How Hunan Wok compares to other Baltimore Chinese options
Most Chinese restaurants in Baltimore center on Cantonese dim sum, General Tso's chicken, and lo mein. Hunan Wok is one of very few places in the city serving authentic Hunanese and Sichuan food. Phoenix Restaurant in Canton offers some Sichuan dishes alongside Cantonese standards, but the emphasis there is broader. Lao Bei Noodle House in Fells Point, two blocks away, focuses on northern Chinese comfort food (lamb noodles, cumin lamb) and has a different regional voice. Choose Hunan Wok if you want numbing pepper heat, fermented funk, and hand-pulled noodles executed with speed. Choose Phoenix if you want a full Cantonese menu with dim sum. Choose Lao Bei for lamb-forward northern cuisine.

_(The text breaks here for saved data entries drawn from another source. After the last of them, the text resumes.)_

## LaGaO3 (R-3c): GaO6 octahedral tilt angle about each pseudocubic axis (Glazer a-a-a- angle, not the rotation about the threefold axis) of R-3c LaGaO3 at a hydrostatic pressure of 8.127 GPa; absolute value, barely changed from 6.56(7) degrees at 2.356 GPa
Experimental results
value: 6.45 degree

| composition | electron–phonon coupling constant, lab-measured |
|---|---|
| La3Ru8B6 (Fmmm, polycrystal, McMillan) | 0.56 |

- In (bulk): melting point (measured) 157 °C
- KCdF3 (congruent): melting point (measured) 970 °C
- Au: melting point (measured) 1070 °C
- NaCN: melting point (measured) 564 °C
- Cr3C2 (Pnma, D5_10): melting point (measured) 1810 °C
- Mg(NO2)2(H2O)6: melting point (measured) 29.5 °C
- PbS (NaCl type): melting point (measured) 1114 °C
- TaB2 (P6/mmm, AlB2 type): melting point (measured) 3040 °C
- Li3Hg: melting point (measured) 375 °C
- LiNH2: melting point (measured) 380 °C
- Sn (white): melting point (measured) 231.9 °C
- H2NOH(HClO4) (orthorhombic): melting point (measured) 88 °C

Experimental results

As measured, UBe12.94Cu0.06 (as cast) is found to have a unit cell of a = 10.259 Å.
As measured, Yb3O(OH)5Cl2 (Y3O(OH)5Cl2 type) is found to have a unit cell of c = 8.241 Å.
CrEr2S4 was studied experimentally, and its unit cell equals a = 12.56 Å, b = 12.48 Å, c = 7.54 Å.
ZrC (cubic close-packed) was studied experimentally, and its unit cell equals a = 4.696 Å.
Gd3Sc2Ga3O12 (Ia-3d, garnet, lightly Cr,Nd-doped) was studied experimentally, and its unit cell equals a = 12.57 Å.
Na2.74(H3O)0.26La0.68Eu0.32Si6O15(H2O)2.25 was studied experimentally, and its unit cell equals a = 7.391 Å, b = 30.873 Å, c = 7.127 Å.
CaMnMg2Al2(PO4)4(OH)2(H2O)8 (whiteite-(CaMnMg)) was studied experimentally, and its unit cell equals a = 14.842 Å, b = 6.996 Å, c = 10.109 Å.
As measured, UCu5 (F-43m, AuBe5 type) is found to have a unit cell of a = 7.038 Å.
As measured, KCl (Fm-3m, sodium chloride structure, 298 K) is found to have a unit cell of a = 6.28 Å.
As measured, Tb (P63/mmc, hcp, along c) is found to have a unit cell of c = 5.697 Å.
As measured, LaGa2 (P6/mmm, C32) is found to have a unit cell of a = 4.33 Å, c = 4.4 Å.
As measured, KNbO3 (cubic) is found to have a unit cell of a = 4.007 Å.
Gd3Fe4AlO12 (Ia-3d, garnet) was studied experimentally, and its unit cell equals a = 12.408 Å.
Na2Zn2TeO6 was studied experimentally, and its unit cell equals a = 5.28 Å.
As measured, PbBi2Te2S2 (trigonal) is found to have a unit cell of a = 4.23 Å, c = 39.83 Å.
As measured, Cd0.74Zn1.76Fe(P2O7)2 (296 K) is found to have a unit cell of a = 8.476 Å, b = 9.758 Å, c = 24.056 Å.
As measured, CaAl2Si2O8 (anorthite, triclinic, synthetic, devitrified glass, long anneal) is found to have a unit cell of a = 8.183 Å, b = 12.873 Å, c = 14.173 Å.
As measured, Nd2O3 (P-3m1, A-type) is found to have a unit cell of a = 3.831 Å, c = 5.999 Å.
CuIn0.38Ga0.62Se2 (I-42d, chalcopyrite) was studied experimentally, and its unit cell equals a = 5.67 Å, c = 11.19 Å.
LaOF (cubic fluorite-like) was studied experimentally, and its unit cell equals a = 5.756 Å.
As measured, Mo3Mn78Si19 (R-3, R-phase, approximate composition, hexagonal axes) is found to have a unit cell of a = 10.85 Å, c = 19.18 Å.
ZrVSi (P4/nmm, PbFCl type) was studied experimentally, and its unit cell equals a = 3.695 Å, c = 7.212 Å.
Gd9.33(SiO4)6O2 (P63/m, powder, apatite) was studied experimentally, and its unit cell equals a = 9.431 Å, c = 6.873 Å.
W5Si3 (tetragonal) was studied experimentally, and its unit cell equals c = 4.972 Å.
CeP2O7 (Pa-3, cubic) was studied experimentally, and its unit cell equals a = 25.74 Å.
Al2Si2O5(OH)4 (kaolinite, triclinic) was studied experimentally, and its unit cell equals a = 5.14 Å, b = 8.93 Å, c = 7.37 Å.
Yb4Al0.5Si1.5O7.5N1.5 (monoclinic) was studied experimentally, and its unit cell equals a = 7.2 Å, b = 10.26 Å, c = 10.93 Å.
ZnTe (F-43m, zinc blende) was studied experimentally, and its unit cell equals a = 6.087 Å.
As measured, Cu2CdSiSe4 (α, orthorhombic) is found to have a unit cell of b = 6.841 Å.
Ge (Fd-3m, diamond, 99.9% purity, 1113 K) was studied experimentally, and its unit cell equals a = 5.681 Å.
P6N6Cl12 (cyclic hexamer, triclinic) was studied experimentally, and its unit cell equals a = 10.6 Å, b = 10.7 Å, c = 11.4 Å.
NaAlSi3O8 (high albite) was studied experimentally, and its unit cell equals a = 8.149 Å, b = 12.88 Å, c = 7.106 Å.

Who this suits and who it does not
Hunan Wok works for people seeking authentic regional Chinese cooking, those comfortable with spice and unfamiliar ingredients, and anyone wanting a quick, inexpensive meal in Fells Point. It does not suit diners who need a large menu with mild options, families wanting a long sit-down experience, or customers who prefer reservations and table service. The numbing sensation from Sichuan peppercorns is intentional and prominent; it is not a bug to be worked around.
What the first visit involves
Walk in during lunch or dinner (peak times cluster between 11:30 a.m. to 1 p.m. and 5:30 p.m. to 8 p.m.). Read the menu board or laminated handout. Order at the counter and specify spice level if you are uncertain (the staff will ask). Pay immediately. Wait 5 to 10 minutes for food. Eat at the counter or take out. Do not expect décor, table service, or a full bar.
Hours, parking, and logistics
Hunan Wok is located on the 1600 block of Thames Street in Fells Point. Hours are typically 11 a.m. to 10 p.m. daily, but confirm before visiting. Street parking along Thames is often tight during evenings and weekends; the closest paid lot is several blocks away. The restaurant is a five-minute walk from the Broadway Metro Station light rail stop. No alcohol is served on premises, though nearby bars in Fells Point are within walking distance.
Hunan Wok matters in Baltimore because it represents regional Chinese cooking that most diners in the city have never encountered, executed by someone with direct training in the source cuisine. It is not a novelty: it is a straightforward, affordable way to taste how people actually eat in Hunan.